Source code for PEPit.examples.stochastic_and_randomized_convex_minimization.point_saga

import numpy as np

from PEPit import PEP
from PEPit.functions import SmoothStronglyConvexFunction
from PEPit.primitive_steps import proximal_step


[docs]def wc_point_saga(L, mu, n, verbose=1):
    """
    Consider the finite sum minimization problem

    .. math:: F^\\star \\triangleq \\min_x \\left\\{F(x) \\equiv \\frac{1}{n} \\sum_{i=1}^n f_i(x)\\right\\},

    where :math:`f_1, \\dots, f_n` are :math:`L`-smooth and :math:`\\mu`-strongly convex, and with proximal operator
    readily available.

    This code computes a tight (one-step) worst-case guarantee using a Lyapunov function for **Point SAGA** [1].
    The Lyapunov (or energy) function at a point :math:`x` is given in [1, Theorem 5]:

    .. math:: V(x) = \\frac{1}{L \\mu}\\frac{1}{n} \\sum_{i \\leq n} \\|\\nabla f_i(x) - \\nabla f_i(x_\\star)\\|^2 + \\|x - x^\\star\\|^2,

    where :math:`x^\\star` denotes the minimizer of :math:`F`. The code computes the smallest possible
    :math:`\\tau(n, L, \\mu)` such that the guarantee (in expectation):

    .. math:: \\mathbb{E}\\left[V\\left(x^{(1)}\\right)\\right] \\leqslant \\tau(n, L, \\mu) V\\left(x^{(0)}\\right),

    is valid (note that we use the notation :math:`x^{(0)},x^{(1)}` to denote two consecutive iterates for convenience; as the
    bound is valid for all :math:`x^{(0)}`, it is also valid for any pair of consecutive iterates of the algorithm).
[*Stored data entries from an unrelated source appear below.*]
Simulation summary

monoclinic CaSr2TeO6 (P2_1/c), (011)-oriented surface by r2SCAN => surface energy γ 1.25 J m-2
monoclinic Zn2Si2AsP3 (C2), temperature: 600, bands: hse06, carriers: holes, doping: 19 by AMSET without the carriers' screening of phonons (r²SCAN's bands fitted to HSE06's, without spin-orbit coupling) => AMSET-calculated hole mobility μh at 600 K 101 cm2/V·s, AMSET-calculated p-type mobility at 600 K along the axis with the second-highest mobility 93 cm2/V·s, POP share of the total hole scattering rate at 600 K (pure crystal) 90 %, Fröhlich scattering rate for holes in the pristine material at 600 K 32.2 per ps, μh (p = 10¹⁹ cm⁻³, 600 K, AMSET) 55 cm2/V·s, hole conductivity σp from AMSET (10¹⁹ holes/cm³, 600 K) 89 S/cm
orthorhombic La2S3 (lanthanum sulfide) (Pnma) by r2SCAN => calculated density 4.92 g cm⁻³, energy relative to competing phases -63 meV/atom, cohesive energy (E_coh) 5.85 eV per atom; vs experiment: density = 4.9 g/cm³ (α, pycnometry); La2S3 (phase not stated): cohesive energy = 683.6 kcal/mol
ScCoGe (Pnma), gap: HSE06, wavelength: 365, period: 100, width: 30, height: 150 by Meep, on PBEsol => WGP extinction ratio at 365 nm 26.5 dB, 365 nm transmittance as a wire-grid polarizer 65 %
orthorhombic ordered Ba0.5Ca0.5Sn (Cmcm), (041)-oriented surface by r2SCAN => surface energy γ 0.49 J m-2
cubic V2Si2O7 (Fd-3m) by HSE06 => calculated direct band gap 3.65 eV
B3 CaO by G0W0 from r²SCAN => calculated Eg^dir (G0W0+SOC) 5.93 eV, calculated difference between the direct and fundamental band gaps (G0W0+SOC) 0.54 eV
In2Te2S (Imm2) by derived from AMSET without the carriers' screening of phonons (r²SCAN's bands fitted to HSE06's, with spin-orbit coupling), and from the phonons' Boltzmann equation (r²SCAN+rVV10) => peak p-type ZT at 600 K with the lattice thermal conductivity scaled from 300 K 0.271
alpha-V2Sr2O7 by HSE06 => calculated direct band gap 5.10 eV; vs experiment: band gap = 2.97 eV (powder, UV-visible absorption edge)
orthorhombic TiK2TeS2 (Cmcm) by r²SCAN+rVV10 => enthalpy of formation -1.47 eV per atom
B2 RhMg, gap: HSE06, wavelength: 193, period: 100, width: 30, height: 150 by Meep, on PBEsol => WGP extinction ratio at 193 nm 6.7 dB, 193 nm transmittance as a wire-grid polarizer 20 %
Ti2Bi (I4/mmm) by r2SCAN => shear modulus of elasticity 34 GPa, tensile modulus 89 GPa
orthorhombic Cs2Te (cesium telluride) (Pnma) by r²SCAN's bands fitted to HSE06's (with spin-orbit coupling) => band gap used in the calculation (HSE06 with spin-orbit coupling) 2.57 eV
hexagonal YTaB4 (yttrium tantalum boride) (P6/mmm) by r2SCAN => calculated density 8.39 g cm⁻³, energy relative to competing phases -50 meV/atom, cohesive energy (E_coh) 6.90 eV per atom, N(EF) 0.15 per eV per atom
Mg2ZnO3 (P-3m1), ion: Zn, by: vacancy, directions: 1 by a search for hops corrected in HSE06 (with a learned potential, which alone relaxed some or all structures) => Em(V_Zn) along the lowest-barrier path (HSE06) 1.08 eV
hexagonal intermetallic Hf5GaSn3 (P6_3/mcm) by r²SCAN+rVV10, from the Fermi surface => mean plasma energy ħω_p 2.94 eV
cubic Laves phase Fe2Lu, j: 1.1, double counting: fixed, bands: r2scan, kelvin: 600 by r²SCAN+DMFT at 600 K with J = 1.1 eV and a fixed double counting, paramagnetic, with an assumed rate for phonons => ρ (paramagnetic, DMFT, T = 600 K) 127 micro-ohm cm
cubic YbF2 (ytterbium fluoride) (Fm-3m) by HSE06 => calculated direct band gap 2.02 eV
In5As3S3 (Cm), gap: G0W0 by MPB, on r²SCAN+rVV10 with the gap of G0W0 from r²SCAN => short-wavelength limit of anomalous group-velocity dispersion in a waveguide 993 nm
hexagonal Hf2GaN (hafnium gallium nitride) (P6_3/mmc), (10-12)-oriented surface by r2SCAN => surface energy γ 1.92 J m-2
Co2Pd (Pnma) by G0W0 from PBEsol => G0W0/PBEsol hot-electron lifetime at 2 eV 2.8 fs, inelastic mean free path λ for electrons at 2 eV from one-shot GW with a PBEsol starting point 2.9 nm, inelastic mean free path λ for electrons at 5 eV from one-shot GW with a PBEsol starting point 1.5 nm, quasihole lifetime at 2 eV from one-shot GW on top of PBEsol 2.2 fs, hole λ_inel (2 eV, G₀W₀ on PBEsol) 0.4 nm, ratio of majority-spin to minority-spin electron inelastic mean free paths at 2 eV (G0W0 on PBEsol) 9.7
tetragonal MgZrN2 (magnesium zirconium nitride) (I4_1/amd) by Boltzmann equation in r²SCAN => wave-like tunneling fraction of the lattice thermal conductivity at room temperature from the Boltzmann transport equation with r2SCAN 3.62 %, ratio of maximum to minimum directional lattice thermal conductivity at room temperature from the Boltzmann transport equation with the r2SCAN functional 1.25, κ_lat along the lowest-conductivity axis (T = 300 K, BTE, r²SCAN) 10.49 W/m·K, mean fractional phonon linewidth at room temperature from r²SCAN Boltzmann transport calculations 1.79 %, average lattice thermal conductivity at room temperature (r2SCAN) 12.2 W/m·K
tetragonal GeV3O9 (P4/ncc) by r²SCAN+U (remark: without LO-TO splitting) => highest phonon wavenumber at q = 0 (without LO–TO splitting) 1069 1/cm
Sc4Pt3Al16 (P4/mmm), (110) surface by r2SCAN => surface energy γ 1.41 J m-2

    In short, for given values of :math:`n`, :math:`L`, and :math:`\\mu`,
    :math:`\\tau(n, L, \\mu)` is computed as the worst-case value of :math:`\\mathbb{E}\\left[V\\left(x^{(1)}\\right)\\right]` when :math:`V\\left(x^{(0)}\\right) \\leqslant 1`.

    **Algorithm**:
    Point SAGA is described by

    .. math::
        \\begin{eqnarray}
            \\text{Set }\\gamma & = & \\frac{\\sqrt{(n - 1)^2 + 4n\\frac{L}{\\mu}}}{2Ln} - \\frac{\\left(1 - \\frac{1}{n}\\right)}{2L} \\\\
            \\text{Pick random }j & \\sim & \\mathcal{U}\\left([|1, n|]\\right) \\\\
            z^{(t)} & = & x_t + \\gamma \\left(g_j^{(t)} - \\frac{1}{n} \\sum_{i\\leq n}g_i^{(t)} \\right), \\\\
            x^{(t+1)} & = & \\mathrm{prox}_{\\gamma f_j}(z^{(t)})\\triangleq \\arg\\min_x\\left\\{ \\gamma f_j(x)+\\frac{1}{2} \\|x-z^{(t)}\\|^2 \\right\\}, \\\\
            g_j^{(t+1)} & = & \\frac{1}{\\gamma}(z^{(t)} - x^{(t+1)}).
        \\end{eqnarray}

    **Theoretical guarantee**: A theoretical **upper** bound is given in [1, Theorem 5].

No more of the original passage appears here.